US President Barack Obama is resisting hawkish pressure from Republicans to send troops to Iraq. This dangerous right-wing attitude is drawn directly from the previous George W. Bush administration’s tactics of flinging American soldiers at any problem.

Obama has been right to offer a much more considered response to the crisis unfolding as the terrorists of Islamic State of Iraq and Levant (Isil) continue to gain territory against government forces.

The Americans have made some modest military commitments, like increasing US surveillance and intelligence operations, and sending 300 military advisers to Iraq, while also leaving open the possibility of increasing aircraft and drone support. But most importantly, Obama has urged a political shift from Nouri Al Maliki’s government to stop its narrow sectarianism and become more inclusive.

Remarkably, Obama has also said that Iran can play a “constructive role” in Iraq. In making this remark the American president was not indicating that US forces would somehow form links with Iranian troops, but he was making a political point by seeking Iranian support for the Shiite-dominated Iraqi government to become more inclusive in its dealings with its Sunni minority.

In this, Obama is matching what has been said by senior Iraqi Shiite cleric, Ayatollah Ali Al Sistani, and many of Iraq’s friends in the region, including its important GCC neighbours on its southern border. It will be important for the American administration to listen to the experienced advice of its allies in the Gulf as its recognises the regionalisation of the crisis in Iraq.

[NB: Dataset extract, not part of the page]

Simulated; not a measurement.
{"formula": "HoCrO3", "space_group": "Pnma", "property": "electronic permittivity and Born charges", "method": {"name": "HSE06 perturbation theory, with the ions held, on the structure from r²SCAN+U (U = 1 eV on Cr), in its magnetic order", "program": "our DFT code", "known_error": "In our tests of HSE06 on 15 magnetic insulators, beside four in which it gave no value or didn't finish, the electronic permittivity was typically 6% from the measured one, and no crystal's mean error was much over 10%, except in two compounds of Eu, whose values were 20 and 51% too high, but no tested crystal had 4f in the core."}, "notes": ["The indices and the reflectance, at normal incidence, hold well below the gap and above the vibrations, and the polarisability is by Clausius and Mossotti's relation. A single permittivity is a mean over directions, and the single index and the reflectance follow from the mean electronic permittivity. The principal indices are listed lowest first, and the birefringence is their spread.", "Tensors have x along a and y in the plane of a and b, and a Born tensor is that of the atom at its site's listed position, with a row for each direction of the field. An element's sites are numbered in the structure's order.", "The structure's stability wasn't tested in HSE06.", "The remaining notes are on the crystal's structure and ground state.", "Ho is calculated as trivalent, with its 4f electrons held in the core, so their moment and levels are left out. Its PAW file is pslibrary's, regenerated with an added f projector that was set by agreement with VASP.", "In our tests on oxides, the gap in r²SCAN with a U missed measured ones by 0.5 eV on average, and was about as often too wide as too narrow.", "r²SCAN+U can choose the wrong magnetic order, or give one to a crystal that really has none."], "caution": "Some of these results are doubtful; see the notes after them.", "structure": {"cell": {"a": 5.524, "b": 7.515, "c": 5.211}, "sites": [["Ho", "4c", 0.0696, 0.25, 0.4807], ["Cr", "4a", 0, 0, 0], ["O", "4c", 0.462, 0.25, 0.6103], ["O", "8d", 0.1972, 0.556, 0.692]], "relaxed_in": "r²SCAN+U (U = 1 eV on Cr)", "starting_structure": "a calculated one from the Materials Project"}, "values": {"electronic_permittivity": 4.6, "refractive_index": 2.15, "principal_refractive_indices": [2.128, 2.145, 2.165], "birefringence": 0.037, "reflectance_below_the_gap": 0.133, "electronic_polarisability_Å3_per_formula_unit": 7.05, "electronic_permittivity_tensor": [[4.69, 0, 0], [0, 4.53, 0], [0, 0, 4.6]], "born_charges_e": [{"site": "Ho", "mean": 3.87, "tensor": [[3.95, 0, 0.15], [0, 3.67, 0], [0.21, 0, 3.99]]}, {"site": "Cr", "mean": 3.34, "tensor": [[3.45, -0.1, -0.05], [-0.14, 3.33, -0.17], [0.22, 0.21, 3.24]]}, {"site": "O1", "mean": -2.41, "tensor": [[-1.86, 0, -0.37], [0, -3.15, 0], [-0.31, 0, -2.22]]}, {"site": "O2", "mean": -2.4, "tensor": [[-2.77, 0.16, 0.57], [0.14, -1.93, -0.05], [0.58, -0.11, -2.51]]}]}, "ground_state": {"method": "r²SCAN+U", "program": "our DFT code", "energy_above_hull_meV_per_atom": 0, "magnetic_order_without_4f_moments": "antiferromagnetic"}, "notes_on_the_results": {"notes": ["The field's k-mesh was a little too coarse. So HSE06's response is corrected by half of the change that PBEsol+U shows from that mesh to a converged one, since HSE06's electronic permittivity changed by about that share in our tests. Uncorrected, the mean electronic permittivity is 4.58.", "The remaining notes are on the crystal's structure and ground state.", "Learned potentials relaxed some other structures of this formula and put them higher, and DFT didn't calculate them, so one may still be lower."]}, "run_times": {"this_property": ["Our DFT code, HSE06 single point (20 atoms, 18 k-points, spin-polarised): 1.9 min on 16 vCPUs (AMD EPYC).", "Our DFT code, HSE06 DFPT permittivity and Born charges with their ground state (20 atoms, 18 k-points, spin-polarised): 14 min on 16 vCPUs (AMD EPYC).", "Our DFT code, PBEsol+U single point (20 atoms, 54 k-points, spin-polarised): 24 s on 4 vCPUs (AMD EPYC).", "Our DFT code, PBEsol+U single point (20 atoms, 200 k-points, spin-polarised): 20 s on 16 vCPUs (AMD EPYC).", "Our DFT code, PBEsol+U single point with band energies, 2 runs (20 atoms, 200 k-points, spin-polarised): 27 s (bands at 56 k-points) and 29 s (bands at 101 k-points) on 16 vCPUs (AMD EPYC).", "Our DFT code, PBEsol+U DFPT permittivity and Born charges with their ground state, 2 runs (20 atoms, spin-polarised): 42 s (18 k-points) and 4.2 min (72 k-points, 288-point k-mesh for the field's response in a reduced basis) on 16 vCPUs (AMD EPYC).", "Together these used 5.8 vCPU-hours."]}}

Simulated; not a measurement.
{"formula": "C18H15CrNO3", "space_group": "P-1", "property": "point defect", "of": {"defect": "S on O's site", "site": ["O", "2i", 0.4058, 0.0954, 0.0324]}, "method": {"name": "HSE06 supercell at one k-point, with the atoms held where r²SCAN+rVV10 left them after a search in PBEsol, and corrected for its size", "program": "VASP 6.6.1, with our DFT code for the band gap and the permittivities, and pydefect 0.10.1 for the correction"}, "notes": ["Charges from +2 to −2 were calculated, in a supercell of 152 atoms whose images lie 10.8 Å apart. There, at one mean-value k-point, away from Γ, VASP relaxed 17 defect structures with PBEsol, and then, with r²SCAN+rVV10, the best at each charge that the defect held. A relaxation stops, often at its first step in the second functional, once it is predicted to gain under 4 meV more in the first or 8 meV in the second, and that gain is counted. One that runs out of steps may have up to 50 meV left. The size correction (after Kumagai and Oba) uses a static permittivity of 3.2 to 3.6 by axis. Of three sites it is on the one that is lowest at a charge of 0, by 0.05 and 0.13 eV in PBEsol. Its other charges were started only there, and on another site its levels may differ.", "An electron that might trap itself beside it wasn't sought.", "The remaining notes are on the crystal's structure and ground state.", "In a crystal of molecules, the gap in r²SCAN+rVV10 was typically 35 to 45% narrower than by G₀W₀ in our tests."], "caution": "Some of these results are doubtful; see the notes after them.", "values": {"stable_charges": null, "transition_levels": null}, "structure": {"cell": {"a": 7.853, "b": 10.054, "c": 10.762, "alpha": 92.39, "beta": 110.73, "gamma": 107.06}, "sites": [["N", "2i", 0.0404, 0.3791, 0.2054], ["H", "2i", 0.0699, 0.9368, 0.4097], ["H", "2i", 0.0721, 0.1541, 1.0163], ["H", "2i", 0.1019, 0.6754, 0.0205], ["H", "2i", 0.0969, 0.0255, 0.8231], ["H", "2i", 0.117, 0.8557, 0.6132], ["H", "2i", 0.1569, 0.3247, 0.576], ["H", "2i", 0.1826, 0.8096, 0.8476], ["H", "2i", 0.2481, 0.7647, 0.449], ["H", "2i", 0.2201, 0.5085, 0.0619], ["H", "2i", 0.2597, 0.559, 0.7944], ["H", "2i", 0.2844, 0.3914, 0.8501], ["H", "2i", 0.35, 0.5381, 0.519], ["H", "2i", 0.4333, 0.6547, 0.3543], ["H", "2i", 0.4261, 0.6616, 0.1187], ["H", "2i", 0.4201, 0.3746, 0.2122], ["Cr", "2i", 0.292, 0.9383, 0.2351], ["C", "2i", 0.0058, 0.1729, 0.9147], ["C", "2i", 0.0201, 0.1004, 0.8066], ["C", "2i", 0.0285, 0.7603, 0.6321], ["C", "2i", 0.0636, 0.7353, 0.7633], ["C", "2i", 0.0733, 0.8768, 0.3253], ["C", "2i", 0.0955, 0.7295, 0.1069], ["C", "2i", 0.1221, 0.3393, 0.4718], ["C", "2i", 0.1744, 0.7801, 0.3476], ["C", "2i", 0.1859, 0.4744, 0.3056], ["C", "2i", 0.1878, 0.7059, 0.238], ["C", "2i", 0.2308, 0.4587, 0.4404], ["C", "2i", 0.3004, 0.6036, 0.2661], ["C", "2i", 0.359, 0.0306, 0.1084], ["C", "2i", 0.3459, 0.4902, 0.82], ["C", "2i", 0.3534, 0.5651, 0.1482], ["C", "2i", 0.3786, 0.1107, 0.3365], ["C", "2i", 0.468, 0.075, 0.6944], ["C", "2i", 0.4789, 0.4748, 0.1829], ["O", "2i", 0.3164, 0.0875, 0.6493], ["O", "2i", 0.4058, 0.0954, 0.0324], ["O", "2i", 0.434, 0.2221, 0.4]], "relaxed_in": "r²SCAN+rVV10", "starting_structure": "a measured one from the Crystallography Open Database"}, "ground_state": {"method": "r²SCAN+rVV10", "program": "our DFT code", "energy_above_hull_meV_per_atom": 273, "magnetic_order": "none"}, "notes_on_the_results": {"notes": ["VASP then ran HSE06 on three of the defect's structures and on the perfect cell, with the atoms held. Those are the states that were stable in r²SCAN or might become so, and the hybrid hasn't tested any other charge. The valence-band top is the perfect cell's highest level, moved by r²SCAN's step from its k-point to the true top, and the gap of 4.0 eV is HSE06's by our DFT code.", "Its levels in HSE06 aren't settled, since not every run finished soundly.", "Counting from the valence-band top, the study from r²SCAN+rVV10's energies, in the same gap, has no level in the gap.", "These further numbers aren't settled. By HSE06's own states, at +1 and 0, (+1/0) lies 0.13 eV above the valence-band top. The energy of so spread a hole depends on the cell. At its one k-point, the perfect crystal's highest filled level lies 0.04 eV below the valence-band top, and the hole gains up to 0.09 eV by exchange with itself.", "The remaining notes are on the crystal's structure and ground state.", "Its volume ends 5% smaller than in the measured structure from which it began. The calculation leaves out thermal and zero-point expansion."], "on_the_method": {"known_error": "This sort of defect wasn't checked systematically, but donors' levels deeper than 0.1 eV were 0.3 eV from measured ones on average, and anion vacancies' 0.5 eV."}}, "run_times": {"this_property": ["Our DFT code, r²SCAN single point, 2 runs (76 atoms): 13 s (18 k-points) and 30 s (60 k-points) on 16 vCPUs (Intel Xeon).", "Our DFT code, r²SCAN single point with band energies, 3 runs (76 atoms): from 33 s (18 k-points, bands at 30 k-points) to 82 s (18 k-points, bands at 96 k-points) on 16 vCPUs (Intel Xeon), summing to 2.5 min.", "Our DFT code, HSE06 single point with band energies (76 atoms, 12 k-points, bands at 2 k-points): 4.7 min on 32 vCPUs (Intel Xeon).", "Our DFT code, r²SCAN DFPT Γ-point phonons, permittivity and Born charges with their ground state (76 atoms, 18 k-points, further k-points of its own for the field's response): 5.8 min on 16 vCPUs (Intel Xeon).", "pydefect, finite-size charge corrections, 16 runs: 2 to 4 s each on 4 vCPUs (AMD EPYC), summing to 46 s.", "Its runs, timed or not, include those on the perfect crystal, and the semilocal search for the defect's structures."]}}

US Secretary of State John Kerry is due to visit Iraq this week and will be making Obama’s balanced position clear to Al Maliki, who has been bitterly protesting about being betrayed by his allies.

Kerry will need to spell out that US forces cannot rescue the political situation in Iraq, which has to be done by the Iraqis themselves. The deep frustrations of Iraq’s Sunnis have combined with Isil’s internationalist terrorism despite their having nothing in common. It has taken years of government oppression to drive them together.